How to speed up the data loader

James_Condon · February 22, 2019, 4:57am

This worked for me. Thanks. hdf “file opening has to happen inside of the __getitem__ function of the Dataset wrapper.” - https://stackoverflow.com/questions/46045512/h5py-hdf5-database-randomly-returning-nans-and-near-very-small-data-with-multi/52249344#52249344

nutszebra · March 27, 2019, 3:53pm

I wrote the code of prefetching and I confirmed that it improves the performance of data loader.
My code is based on the implementation here: https://github.com/NVIDIA/apex/blob/f5cd5ae937f168c763985f627bbf850648ea5f3f/examples/imagenet/main_amp.py#L256

However, if you run the program on your local machine, I highly recommend buying a NVMe drive (e.g., https://www.amazon.com/Samsung-950-PRO-Internal-MZ-V5P256BW-x/dp/B015SOI392). This investment completely solves the problem of slow image loading.

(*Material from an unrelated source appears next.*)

{"formula": "rock salt calcium sulfide", "xc": "revPBE", "calculated smallest direct gap [eV]": 3.308, "lab value": "smallest direct gap = 5.34 eV (NaCl type, single crystal, 2 K, direct gap at X point)"}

{"formula": "Y2HfIr4Ge3", "sg": "P-4m2", "xc": "DFT-r2SCAN", "wavelength at the reflectance minimum [nm]": 570, "reflectivity at the dip [%]": 42}
{"formula": "Ba2RhPtGa6", "sg": "R-3m", "xc": "DFT-r2SCAN", "wavelength at the reflectance minimum [nm]": 630, "reflectivity at the dip [%]": 53}
{"formula": "Ba4Ag3Sn", "sg": "Pmm2", "xc": "DFT-r2SCAN", "wavelength at the reflectance minimum [nm]": 440, "reflectivity at the dip [%]": 36}
{"formula": "SrMg2RhGa", "sg": "P4/mmm", "xc": "DFT-r2SCAN", "wavelength at the reflectance minimum [nm]": 740, "reflectivity at the dip [%]": 36}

singleroc · June 17, 2019, 11:32am

so, the solution is employing the DALI and then change:
normalize = transforms.Normalize(mean=[0.485, 0.456, 0.406], std=[0.229, 0.224, 0.225])
to:
normalize = transforms.Normalize(mean=[0.485*255, 0.456*255, 0.406*255], std=[0.229*255, 0.224*255, 0.225*255])

?

Deepali · July 11, 2019, 4:05pm

Is DALI helpful in such cases?

JanuszL · July 12, 2019, 8:31am

If you have any questions or request feel free to drop them directly in https://github.com/NVIDIA/DALI.
Sorry, but we are not able to track all other forum threads about DALI, while we doing our best to be responsive on the GitHub.

vihari · September 3, 2020, 2:52am

A noticeable speedup with h5py would be seen only when h5 file is written without the chunked option.

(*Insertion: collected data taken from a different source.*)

Calculated properties

AM05 gives monoclinic ordered In0.25Al0.75P (Cm) a calculated max. energy gap near E_F of 1.635 eV and a calculated energy separation between the highest filled and lowest empty states of 1.635 eV.
LDA predicts that a neutral Sn vacancy in Na2MnSnSe4 (I-4) (32-atom cell) has a calculated max. energy gap near E_F of 0.442 eV and a calculated energy separation between the highest filled and lowest empty states of 0.000 eV.
HSE12 gives P(Sb) in tetragonal FrNa2SbS4 (I-42m) (1 out of 4) a calculated max. energy gap near E_F of 3.570 eV and a calculated energy separation between the highest filled and lowest empty states of 3.570 eV.
r²SCAN+rVV10 gives neutral Zr(V) in monoclinic ZrVO4F (C2/m) (supercell of 28 atoms) a calculated max. energy gap near E_F of 2.097 eV and a calculated energy separation between the highest filled and lowest empty states of 1.163 eV.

DFT results

V2Cr2O5F7 [C2] by r2SCAN → total magnetic moment per atom 0.3 μB per atom
PtPd3SiGe3 [Pm], on the lattice of PtNi3SiGe3 by PBEsol → computed energy gap 0.0 eV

rui_zhang_331 · November 21, 2020, 5:16am

Hi @Hou_Qiqi, I saw you had similar problem that want the dataloader to prefetch data while training ongoing, basically let GPU training and CPU dataloader run in parallel.

Here is our code

for fi, batch in enumerate(my_data_loader):
     train()

and in our dataloader, we have define some collate_fn to cook_data

                                 DataLoader(my_dataset,
                                        num_workers=config['num_dataloader_worker'],
                                        batch_size=config['dataloader_batch_size'],
                                        timeout=600,
                                        collate_fn=cook_data
                                        )

we observed it seems GPU needs to block waiting the dataloader to process, is there a way to prefetch as you mentioned? if we use a Map style dataset, not iterative, dose it work?

Anthony_Dave · June 11, 2022, 5:46am

I don’t recommend solution 1. Because .bmp is dramatically storage-cusuming (80 x origin image in my case). And can you explain more how to use solution 2?

Anish_Chhaparwal · July 25, 2022, 8:52pm

@Hou_Qiqi can you share snippet of how you logged runtime details of the dataloader?